= SUPPLIED PASSAGE =
╔══

Discussions

Performance and scalability: Performace trouble with a cluster weblogic 8.1

  1. I have a j2ee app running on weblogic 8.1. On my own machine, a single server ... the app works fine. Performance is no problem. But when we take it to the cluster environment, 1 managed server, 2 nodes and a proxy performance has a big drop.

    We create jobs in the application, and save. When we do this about 10 times consecutively, at one point it just freezes for about 5-8 minutes. Usually it would take only 3 seconds to complete.
    We tried looking at the GC output, but during that long freeze, there is no garbage collection happening. Or at least the server does not show any output of a gc.

    The heap size has been tried at 1g and 512m but no difference.
    The app has many cmps and stateless beans, no stateful session beans.

    Any tips on where i should start looking to fix this? Are there some settings that should be made specifically for a cluster that we are missing?

    Thanks,
    Arun

    Threaded Messages (6)

  2. ... When we do this about 10 times consecutively, at one point it just freezes for about 5-8 minutes. Usually it would take only 3 seconds to complete.We tried looking at the GC output, but during that long freeze, there is no garbage collection happening...

    The solution is obvious: when you are in the middle of one of these freeze situations, you only need to send the SIGQUIT signal to both the JVMs you are using (in UNIX, you must type: $kill -3 <pid> ).

    If you look at the application server console, you can find what is happening inside (you are going to see the activity of all the threads of the JVM).


    Jose Ramon Huerga
    http://www.terra.es/personal/jrhuega
  3. The kill -3 will definitely help determine what you are hanging on at the time to get a good thread dump (make sure to look in the node manager logs to see that output). This will not kill the server. A 5 – 8 minute freeze sounds really out of the norm except in cases of high memory utilization, huge heap and a full GC.

    You can use the following to determine the maximum length of any GC rather than using the WLS console to get this measure:

    -XX:+PrintGCDetails -XX:+PrintGCTimeStamps -XX:+PrintTenuringDistribution -Xloggc:/LOGDIR/LOGNAME.out -verbose:gc –

    Then download the Sun PrintGCStats shell script and run it against your GC output as follows (assuming 4 CPU box)

    PrintGCStats -v ncpu=4 LOGNAME.out

    You will want to looks for a GC line that shows the stop the world full GC’s. If it matches your timeout period then you know a GC is the culprit:

    what count total mean max stddev


    GC(s) 2559 210.014 0.08207 5.897 0.3179

    This should help.

╚══

= REQUIREMENT 1 =
According to the WebLogic cluster thread, which two heap sizes were tried without making any difference?
= REQUIREMENT 2 =
Explain why the WebLogic cluster thread recommends sending the SIGQUIT signal to both JVMs in the middle of a freeze. Use one to three sentences.

= DATASET EXTRACT =

╔══

Relaxed structures from a DFT study of the aqueous oxidation of the Si-H bond of SiH2F-H by HO2⁻; 3 further explicit waters, multistep oxidation

They can include metastable forms and fragments. Learned potentials proposed many of the starting structures.

The reactants' complex (1 F, 10 H, 5 O and 1 Si atoms, charge -1, singlet), relaxed in B3LYP-D4 in a continuum of water:
17
pbc="F F F"
F -1.464 -0.909 -0.081
Si -2.473 0.026 0.806
H -3.616 -0.841 1.164
O 1.029 -2.329 -0.552
O 1.953 -1.189 -0.592
O 1.461 0.104 1.593
O 0.219 2.058 0.015
O 0.888 0.516 -2.235
H -2.899 1.15 -0.05
H -1.738 0.47 2.004
H 0.17 -1.91 -0.367
H 2.308 0.344 1.996
H 1.703 -0.43 0.753
H 0.643 1.455 0.667
H 0.376 1.598 -0.84
H 1.306 -0.191 -1.625
H 0.134 0.079 -2.656

The products' complex (1 F, 10 H, 5 O and 1 Si atoms, charge -1, singlet), relaxed in B3LYP-D4 in a continuum of water:
17
pbc="F F F"
F 0.478 2.389 -2.399
Si 0.478 0.744 -2.315
H -1.653 1.917 1.012
O 0.191 0.248 -0.836
O -0.369 -0.727 2.608
O -0.729 1.696 1.203
O -1.651 -1.539 0.041
O 1.81 -1.029 0.826
H 1.824 0.373 -2.828
H -0.567 0.355 -3.299
H 0.447 -0.952 2.108
H -0.587 0.167 2.26
H -0.407 1.212 0.389
H -1.416 -1.465 0.985
H -1.017 -0.902 -0.38
H 1.249 -0.559 0.14
H 1.919 -1.929 0.486

An intermediate (1 F, 10 H, 5 O and 1 Si atoms, charge -1, singlet), relaxed in B3LYP-D4 in a continuum of water:
17
pbc="F F F"
F 2.819 -1.979 2.027
Si 1.307 -1.138 1.705
H 0.605 -1.909 2.771
O -0.182 -0.082 1.411
O -1.346 -0.871 1.04
O -0.14 2.221 0.078
O -0.888 1.486 -2.42
O -1.132 -1.126 -1.668
H 1.244 -1.701 0.324
H 1.959 0.177 1.987
H -1.252 -0.965 0.054
H -0.168 1.364 0.593
H -0.774 2.805 0.521
H -0.148 1.674 -3.017
H -0.6 1.828 -1.532
H -1.009 -0.206 -2.016
H -0.297 -1.579 -1.859

An intermediate (1 F, 10 H, 5 O and 1 Si atoms, charge -1, singlet), relaxed in B3LYP-D4 in a continuum of water:
17
pbc="F F F"
F -2.818 -2.187 1.273
Si -1.768 -0.763 1.122
H -1.107 -1.375 -0.062
O 2.11 -0.998 0.591
O 1.936 0.287 1.228
O -0.643 0.699 0.884
O 2.029 -0.154 -1.972
O -0.247 1.305 -1.688
H -1.231 -1.005 2.492
H -2.971 0.109 0.977
H 0.942 0.446 1.138
H -0.889 1.461 1.43
H -0.431 1.144 -0.718
H 2.125 -0.756 -0.377
H 1.851 -0.858 -2.614
H 1.197 0.388 -1.941
H -0.084 2.257 -1.762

╚══

= RESPONSE BOX 1 =
1g and 512m.

= RESPONSE BOX 2 =
Sending the signal during a freeze makes it possible to find out what is happening inside, because the application server console then shows the activity of all the threads of the JVM. The resulting thread dump helps determine what the application is hanging on at the time.